=== Selected passage ===

Expert Reviews

Test Drive: 2016 Honda CR-Z

6.8
10
AutoTrader SCORE
This score is awarded by our team of expert reviewers after extensive testing of the car
  • EXTERIOR STYLING
    8/10
  • INTERIOR
    6/10
  • PERFORMANCE
    6/10
  • COMFORT
    6/10
  • FUEL ECONOMY
    8/10

In the end, it was a Cinderella story too good to be true. Oakville's own James Hinchcliffe battled back from a life-threatening injury to take the pole position at the 100th running of the Indy 500. Last year, a piece of his car's suspension jammed into his upper thigh, puncturing his femoral artery; this year, he was leading the pack at one of the longest-running speed contests in history. We all wanted him to win, and the contest looked close.

What an odd little car. Was anyone asking this question?

But sadly, Hinchcliffe and his Honda finished seventh, knocked off the podium by pit strategy. Hinch's driving was podium quality, but luck wasn't with him. Sometimes racing's like that. He's still our favourite.

I listened to the ebb and flow of Hinchcliffe's while driving around in another Honda fairy-tale that hasn't quite worked out the way it could have: the slow-selling CR-Z. What an odd little car. Was anyone asking this question?

===

List the five categories that are individually rated in the Honda CR-Z review, along with the score out of 10 that each one received.

=== Entries shown ===

Relaxed structures: BiTeI on Mo0.75W0.25Se2

In the stack, the two sheets are strained by up to about 3% to share a cell.

The stack (Bi9I9Mo12Se32Te9W4), relaxed in r2SCAN+rVV10:
75
Lattice="13.1493 0 0 -6.5746 11.3876 0 0 0 24.738" pbc="T T F"
Se 0.002 1.902 6.989
Se 3.289 1.9 6.997
Se 6.575 1.899 7
Se 9.859 1.901 6.992
Se -1.644 4.747 6.994
Se 1.644 4.745 6.998
Se 4.931 4.744 6.997
Se 8.218 4.744 6.999
Se -3.284 7.591 6.997
Se -0.002 7.592 6.998
Se 3.285 7.59 6.993
Se 6.575 7.589 6.991
Se -4.928 10.438 6.986
Se -1.643 10.437 6.998
Se 1.64 10.438 6.991
Se 4.93 10.437 6.984
Mo -6.57 11.385 8.648
W 1.644 2.847 8.663
W 8.219 2.847 8.668
Mo -1.644 2.852 8.658
Mo 4.931 2.852 8.67
Mo -3.283 5.691 8.667
Mo -0.005 5.691 8.667
Mo 3.292 5.691 8.667
Mo 6.57 5.691 8.666
Mo -4.931 8.546 8.658
W -1.644 8.541 8.669
Mo 1.644 8.546 8.662
W 4.931 8.541 8.653
Mo -3.292 11.385 8.662
Mo 0.005 11.385 8.667
Mo 3.283 11.385 8.652
Se -0.003 1.891 10.319
Se 3.282 1.895 10.334
Se 6.577 1.897 10.339
Se 9.868 1.892 10.324
Se -1.643 4.74 10.336
Se 1.642 4.742 10.336
Se 4.931 4.747 10.341
Se 8.219 4.745 10.338
Se -3.291 7.595 10.335
Se 0.002 7.593 10.337
Se 3.292 7.598 10.328
Se 6.572 7.6 10.324
Se -4.938 10.44 10.321
Se -1.646 10.439 10.336
Se 1.651 10.439 10.33
Se 4.933 10.44 10.31
I 0.314 2.709 13.961
I 4.696 2.703 13.952
I 9.069 2.706 13.957
I -1.88 6.497 13.951
I 2.499 6.492 13.954
I 6.886 6.488 13.957
I -4.064 10.291 13.961
I 0.305 10.292 13.954
I 4.689 10.289 13.97
Bi 0.311 0.17 16.034
Bi 4.694 0.169 16.028
Bi 9.075 0.17 16.032
Bi -1.881 3.969 16.03
Bi 2.501 3.968 16.028
Bi 6.885 3.967 16.027
Bi -4.071 7.76 16.03
Bi 0.309 7.761 16.029
Bi 4.692 7.76 16.031
Te 2.501 1.435 17.727
Te 6.885 1.435 17.727
Te 11.268 1.436 17.726
Te 0.31 5.231 17.726
Te 4.693 5.231 17.728
Te 9.077 5.231 17.727
Te -1.882 9.027 17.726
Te 2.502 9.027 17.726
Te 6.885 9.027 17.726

===

*Answer to the exercise:*
- Exterior styling: 8/10
- Interior: 6/10
- Performance: 6/10
- Comfort: 6/10
- Fuel economy: 8/10